The perhaps-unusual thing here is that the timer callback makes a function call via an NSConnection to a secondary process. Sometimes that secondary process is busy (for seconds at a time) and therefore the timer callback blocks. My theory is that what is happening is that the OS is building up a “backlog” of timer callbacks that it wants to make - many more, indeed, than than it would make if it really was firing every ~4secs.

None of this is a huge problem (except that it’s led to an enormous log file!), but it makes me worry that I am going about all of this the wrong way. What do people think? Is this a terrible way to achieve what I want to achieve, for some reason? Does it seem plausible that the number of timer callbacks would be disproportionately high like this? Any suggestions most welcome!

Cheers
Jonny



Quincey Morris
 

On May 22, 2018, at 04:15 , Jonathan Taylor <jonathan.taylor@...> wrote:

and therefore the timer callback blocks

It seems to me that this could be regarded as a bug in your design. The consequence of blocking, at a higher conceptual level, is that it destroys the concept of timing which is essential to your task.
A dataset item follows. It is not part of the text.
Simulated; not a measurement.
{"formula": "Cd2PtPuO6", "space_group": "C2/m", "property": "orbital make-up of the electronic states", "method": {"name": "r²SCAN+U (U = 1 eV on Pu), with Löwdin's projections of the states", "program": "dft", "known_error": "We haven't tested it with a U on an f shell, and without a U another choice of orbitals often changes a share by 10 to 60% of itself, and typically moves a centre by 0.1 eV, or by 0.3 for an early metal's d and 0.7 for a metal's p."}, "notes": ["The DFT code projects the states on free atoms' orbitals, made orthogonal by Löwdin's method, and our own script averages over energy, so counts and shares are approximate.", "A shell's centre is the mean energy of the middle 80% of its filled states, over all its element's atoms, and its marks are the means around their 10% and 90% points. Its count includes its share of the bonds, so a formally empty shell has one too.", "What a shell has below the lowest energy that is counted, as in the 2s bands of N, O and F, is left out, so its count can be short.", "In our tests against measurement (in arXiv:1505.05245 and arXiv:2007.11150), r²SCAN put the d states of Zn and Cd 1.6 to 3.2 eV too high.", "Energies are from the Fermi level, and states are counted down to −12 eV, or −17 for Cd 4d. A shell may have gaps between its marks, so its centre is a mean and needn't be a level. Weight in a distant band can pull a mark far out, and the centre too.", "The U lowers the filled states of the shell that it acts on and raises the empty ones, so these figures depend on its size.", "In reality the 5f states of Pu are much changed by spin–orbit coupling and by correlation, which are left out, so their figures are only a rough guide.", "Densities of states are of both spins, and are converged to about 5%, except beside narrow peaks and in dips. Those at the Fermi level are averaged over about 0.1 eV, so beside a steep edge they take in its tail.", "The rest of the states lies in shells that aren't named, such as most elements' outer s, or in no orbital, as between the atoms. Most metals' empty p shells aren't projected on, so their neighbours' counts and shares take in part of that weight.", "The d shell of Pu is wide enough to take in part of the neighbours' states, so its weight in the filled states and at the Fermi level can be too high.", "These states are calculated without spin–orbit coupling, which would split Pt 5d.", "The remaining notes are on the crystal's structure and ground state.", "The magnetic orders were compared without spin–orbit coupling, which is strong on Pt, and can change which is lowest.", "r²SCAN+U can choose the wrong magnetic order, or give one to a crystal that really has none."], "caution": "The crystal's structure or ground state is in some doubt; see the notes after the results.", "values": {"filled_shells": {"Cd 4d": {"electrons_per_atom": 9.9, "centre_eV": -7.72, "lower_mark_eV": -8.0, "upper_mark_eV": -6.0}, "Pt 5d": {"electrons_per_atom": 8.0, "centre_eV": -2.6, "lower_mark_eV": -6.0, "upper_mark_eV": -0.4}, "Pu 6d": {"electrons_per_atom": 1.6, "centre_eV": -4.55, "lower_mark_eV": -6.8, "upper_mark_eV": -2.4}, "Pu 5f": {"electrons_per_atom": 4.9, "centre_eV": -2.03, "lower_mark_eV": -4.1, "upper_mark_eV": -0.9}, "O 2p": {"electrons_per_atom": 4.8, "centre_eV": -3.66, "lower_mark_eV": -6.4, "upper_mark_eV": -1.5}}, "states_at_the_fermi_level_per_eV_per_atom": 0.23, "mean_states_per_eV_per_atom_in_ranges_from_the_fermi_level": {"−1.5 to 0 eV": 0.61, "−0.3 to 0 eV": 0.31, "0 to 0.3 eV": 0.27, "0 to 1.5 eV": 0.14}, "shares_at_the_fermi_level_percent": {"Pt 5d": 43, "O 2p": 37, "Pu 5f": 14, "Pu 6d": 1, "Cd 4d": 1, "the rest": 4}, "states_at_the_fermi_level_per_eV_per_atom_of_its_element": {"Cd 4d": 0.009, "Pt 5d": 1.0, "Pu 6d": 0.023, "Pu 5f": 0.32, "O 2p": 0.15}}, "structure": {"cell": {"a": 11.283, "b": 5.639, "c": 5.157, "beta": 118.64}, "sites": [["Cd", "4i", 0.2487, 0, 0.6844], ["Pt", "2a", 0, 0, 0], ["Pu", "2d", 0, 0.5, 0.5], ["O", "4i", 0.329, 0, 0.1604], ["O", "8j", 0.0942, 0.2327, 0.32]], "relaxed_in": "r²SCAN+U (U = 1 eV on Pu)", "starting_structure": "a calculated one from the Alexandria database"}, "ground_state": {"method": "r²SCAN+U", "program": "dft", "energy_above_hull_meV_per_atom": 186, "magnetic_order": "ferrimagnetic", "kind_of_order_is_decided_in_this_method": false}, "notes_on_the_results": {"notes": ["Within 1.5 eV of the Fermi level the density of states, per eV and atom and averaged over about 0.1 eV, is highest (0.97) at −1.40 eV. It stays above half of that from −1.73 to −1.27 eV, which reaches beyond those 1.5 eV. Unaveraged, it is under 0.002, as in a gap or a very light band, from about +0.63 to +1.23 eV.", "The remaining notes are on the crystal's structure and ground state.", "The ground state's moments on plutonium are the spins alone, without the orbital moments that spin–orbit coupling brings. The real moments on plutonium, and their order, may be quite different, or they may vanish.", "The magnetic order is undecided, since the lowest states are too close to rank with confidence.", "The electrons with a U may settle in several states, and this is the lowest that a search found in this cell.", "The crystal comes out as a metal with its U, which suits insulators: a U favours moments, and an order of charges or orbitals that would open a gap can be missed.", "Spin–orbit coupling takes the ground state's density of states at the Fermi level from 0.23 to 0.31 per eV per atom."]}, "run_times": {"this_property": ["r²SCAN+U single point with density of states (10 atoms, 392 k-points, 14×14×14 k-mesh for the density of states, spin-polarised): 2.5 min on 16 vCPUs (Intel Xeon)."]}}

One alternative is to use the timer callback *only* to decide whether it has been 4 or more seconds since the last time the secondary process action finished (or, more than 4 seconds since it last started, *and* that it has finished), and, if so, to trigger the action asynchronously. The precise details will depend on how you want the system to behave in the face of delays.

Or, you could switch to a recurring NSTimer. That has an API contract about what happens when scheduled firings are missed:

"After a repeating timer fires, it schedules the next firing for the nearest future date that is an integer multiple of the timer interval after the last scheduled fire date, within the specified tolerance. If the time taken to call out to perform a selector or invocation is longer than the specified interval, the timer schedules only the next firing; that is, the timer doesn't attempt to compensate for any missed firings that would have occurred while calling the specified selector or invocation.”


Jonathan Taylor
 

Thankyou both for your replies. I'm as sure as I can be that I'm not creating multiple timers, but I certainly checked for that. I appreciate that this is probably not the best design, due to the blocking issue. Thanks for your suggestion of NSTimer, though. That might be a nice quick fix until I can face a proper redesign!